Spectrometers usually rely on prisms or gratings to split light emitted from an object into discrete bands -- each corresponding to a different wavelength, researchers said.
A camera's photodetector can capture and analyse those bands. The spectral fingerprint of the element sodium, for example, consists of two bands with wavelengths of 589 and 590 nanometres.
Human eyes see 590-nanometre wavelength light as a yellowish-orange shade. Shorter wavelengths correspond to blues and purples, whereas longer wavelengths appear red.
Sunlight contains a complete rainbow mixed together, which we see as white.
To resolve the difference among a mixture of different colours, spectrometers usually must be relatively large with a long path length for light beams to travel and separate.

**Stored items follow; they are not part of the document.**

Simulation summary

Formula	System	Method	Remark	Absolute IR intensity A per cell (E-field perpendicular to the surface) [km/mol]
(NH$_2$ + H)/Si(100)-(2×1) with one pair on every dimer and all pairs oriented alike along the row	band of the wag of NH2 bonded to Si (mixed with the Si-N stretch of NH2 bonded to Si; 4 modes per cell) at the reacting site before the step N-H* + MoO2Cl2 → N-MoO2Cl* + HCl, 1.2 nm² cell	rev-vdW-DF2	not checked against measurements	200
α-cristobalite SiO2(101) with 4.9 single silanols per nm²	band of the Hf-O stretch of OH bonded to Hf (mixed with the bend of OH bonded to Hf; the 2nd highest in wavenumber of 3 such; one mode per cell) at the reacting site before the step Hf-O-H* + ZrCl4 → Hf-O-ZrCl3* + HCl (earlier: HfCl4 binds at O-H and loses Cl as HCl, then H2O replaces the grafted group's Cl with OH, releasing HCl (three times)), 1.6 nm² cell	rev-vdW-DF2	not checked against measurements; less sure, as it couples to atoms that were held	1.0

Computed values

Crystal; Space group; Case; Theory; Total magnetization of the cell [Bohr magnetons]; Largest atomic spin magnetic moment [Bohr magnetons]
ordered Sn0.5Ge1.5SiN4; Pm, monoclinic; C on the N site (C_N) (site 1 of 8), doped with 6.25% carbon; PBEsol; 1; 0.230
willemite-II Si3N4; I-43d, cubic; neutral N vacancy (V_N), cell size N_atoms = 28; PBE+D3(BJ); 1; 0.206
Cs2SiAs2; Ibam, orthorhombic; Sn on the As site (Sn_As), doped with 25% tin; r²SCAN; 1; 0.198
CdZn2In2O6; R3m; neutral Zn-on-In antisite (5-fold site), 44-atom cell; PBE; 1; 0.414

Simulation summary

r²SCAN-D4//ωB97X-D3(BJ) predicts that the gas-phase ion-pair formation e⁻ + Al(iPr)Cl2 → AlCl2⁻ + iPr⁺ + e⁻ (remark: not checked against measurements) has a thermochemical reaction threshold ΔE(0 K) of 8.12 eV. CCSD(T)//ωB97X-D3(BJ) gives the gas-phase EI fragmentation pathway RuO2Br2 + e⁻ → RuOBr2 + O⁺ + 2e⁻ (remark: not checked against measurements; some of this molecule's thresholds have a large triples correction; a ground state's spin is unsure; spin-contaminated) a thermochemical reaction threshold ΔE(0 K) of 17.57 eV. ωB97M-V//ωB97X-D3(BJ) gives the gas-phase ion-pair formation e⁻ + Ir(acac)3 → Ir(acac)2⁺ + acac⁻ + e⁻ (acac: acetylacetonato) (remark: not checked against measurements) a thermochemical reaction threshold ΔE(0 K) of 7.48 eV. B2GP-PLYP-D3(BJ)//ωB97X-D3(BJ) predicts that the gas-phase dissociative electron attachment e⁻ + Ga(tBu) → Ga + tBu⁻ (remark: not checked against measurements) has a thermochemical reaction threshold ΔE(0 K) of 2.35 eV. CCSD(T)//ωB97X-D3(BJ) gives the gas-phase EI fragmentation TaO2Br + e⁻ → [TaO2]⁺ + Br + 2e⁻ (remark: not checked against measurements) a thermochemical reaction threshold ΔE(0 K) of 12.46 eV. B2GP-PLYP-D3(BJ)//ωB97X-D3(BJ) gives the gas-phase dissociative ionization e⁻ + InMe2(Me-amd) → InMe(Me-amd) + CH3⁺ + 2 e⁻ (Me-amd: N,N'-dimethylacetamidinato) (remark: not checked against measurements) a thermochemical reaction threshold ΔE(0 K) of 12.51 eV. PBE0-D3(BJ)//ωB97X-D3(BJ) predicts that the gas-phase ion-pair formation e⁻ + Si(CF3)F2 → SiF2⁻ + CF3⁺ + e⁻ (remark: not checked against measurements) has a thermochemical reaction threshold ΔE(0 K) of 10.11 eV. B2GP-PLYP-D3(BJ)//ωB97X-D3(BJ) predicts that the gas-phase dissociative ionization e⁻ + GeCl2(thf) → GeCl2⁺ + THF + 2 e⁻ (thf: tetrahydrofuran) (remark: not checked against measurements) has a thermochemical reaction threshold ΔE(0 K) of 10.95 eV. B2GP-PLYP-D3(BJ)//ωB97X-D3(BJ) gives the gas-phase dissociative electron attachment e⁻ + PH2Me → PHMe⁻ + H (remark: not checked against measurements) a thermochemical reaction threshold ΔE(0 K) of 2.57 eV. PBE0-D3(BJ)//ωB97X-D3(BJ) gives the gas-phase dissociative ionization e⁻ + Mo(C2Me2)(CO)4 → Mo(CO)4 + MeC≡CMe⁺ + 2 e⁻ (C2Me2: 2-butyne) (remark: not checked against measurements) a thermochemical reaction threshold ΔE(0 K) of 10.93 eV. CCSD(T)//ωB97X-D3(BJ) predicts that the gas-phase EI fragmentation GeHF2 + e⁻ → [GeF2]⁺ + H + 2e⁻ (remark: not checked against measurements) has a thermochemical reaction threshold ΔE(0 K) of 12.59 eV. r²SCAN-D4//ωB97X-D3(BJ) gives the gas-phase dissociative ionization e⁻ + Co(OMe) → Co⁺ + OCH3 + 2 e⁻ (remark: not checked against measurements; a ground state's spin is unsure) a thermochemical reaction threshold ΔE(0 K) of 10.89 eV. B2GP-PLYP-D3(BJ)//ωB97X-D3(BJ) predicts that the gas-phase EI fragmentation pathway MoF5Cl + e⁻ → MoF4Cl + F⁺ + 2e⁻ (remark: not checked against measurements) has a thermochemical reaction threshold ΔE(0 K) of 20.86 eV. PBE0-D3(BJ)//ωB97X-D3(BJ) gives the formation of the ZrH2F⁺/F⁻ ion pair in electron collisions with free ZrH2F2 molecules (remark: not checked against measurements) a thermochemical reaction threshold ΔE(0 K) of 11.09 eV. B2GP-PLYP-D3(BJ)//ωB97X-D3(BJ) predicts that the gas-phase dissociative electron attachment e⁻ + Ti(OtBu)3 → Ti(OtBu)2 + OtBu⁻ (remark: not checked against measurements) has a thermochemical reaction threshold ΔE(0 K) of 3.01 eV. r²SCAN-D4//ωB97X-D3(BJ) gives the formation of the WBr4⁺/Br⁻ ion pair in electron collisions with free WBr5 molecules (remark: not checked against measurements) a thermochemical reaction threshold ΔE(0 K) of 6.53 eV.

Simulation summary

alpha-quartz SiO2, Te atom occupying an O lattice site, total spin moment of 1 μB in the +3 charge state and 2 μB in the +2 charge state | DD-r²SCAN (remark: it has rearranged away from the named sites; an unsure charge correction; such values missed their lab check) | vertical emission energy if radiative (electron capture at charge +3): 5.98 eV | vertical photoionization energy (hole release from charge +3): 4.60 eV
polar orthorhombic (space group No. 29) ZrO2 co-substituted with Al (6.25% of cation sites) and Gd (6.25% of cation sites) plus compensating O-site vacancies (3.12% of O sites), 0 GPa, Zr28Al2Gd2O62 quasirandom supercell, single configuration, single domain, 1-axis on the long axis, 3-axis on the polarization vector as defined from cubic fluorite | LDA (remark: not checked against measurements; a more distorted form of the stress-free polar phase is lower) | elastic constant C44: 71 GPa | elastic constant C55: 58 GPa | elastic constant C66: 102 GPa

First-principles data

When HfSn$_2$GeO$_8$ (P$\bar{1}$, triclinic) is calculated with SCAN (remark: doubtful: it includes the strain energy of another functional's geometry), the ΔH$_{mix}$ relative to HfSn$_3$O$_8$ (C2/m) and HfGe$_3$O$_8$ (C2/m) is 15.98 meV/atom.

Crystal	Symmetry	Case	Method	Result
monoclinic Mg₃ScZr₂	#12	-	r²SCAN+D3(BJ)	density of states within about 0.4 eV of the Fermi level 0.850 states/eV per atom
Hf3TaNb3C7	Cm	neutral Hf vacancy (site 3 of 3), 42-atom cell	r²SCAN+SOC	density of states within about 0.4 eV of the Fermi level 0.243 states/eV per atom
BaLaAgO4	I4mm	-	mBEEF	density of states within about 0.4 eV of the Fermi level 0.219 states/eV per atom
orthorhombic ordered Hf₁.₅Ti₁.₅In	#25	-	DFT (PBEsol)	density of states within about 0.4 eV of the Fermi level 1.005 states/eV per atom
triclinic CoCuAu₄Sn₈	#2	-	DFT (PBEsol)	density of states within about 0.4 eV of the Fermi level 0.420 states/eV per atom; energy of mixing from CoAu2Sn4 and CuAu2Sn4 in the C2/m structure -2.103 meV/atom
tetragonal Mg₃AuZn₂	#123	Al dopant on a Zn site, 1 out of 8	optPBE-vdW	density of states within about 0.4 eV of the Fermi level 0.312 states/eV per atom
tetragonal Ni₄AgAl₅	#123	neutral Ag monovacancy, 40-atom supercell	r²SCAN+rVV10	density of states within about 0.4 eV of the Fermi level 0.362 states/eV per atom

The team created tiny spectrometers, measuring just 200 micrometers on each side (roughly one-20th the area of a ballpoint pen tip) and delicate enough to lie directly on a sensor from a typical digital camera.
The small size was possible because the researchers based their device on specially designed materials that forced incoming light to bounce back and forth several times before reaching the sensor.
Those internal reflections elongated the path along which light travelled without adding bulk, boosting the devices' resolution.
The device performed hyperspectral imaging, resolving two distinct images from a snapshot of an overlaid projection that combined the pair into something indistinguishable to the naked eye.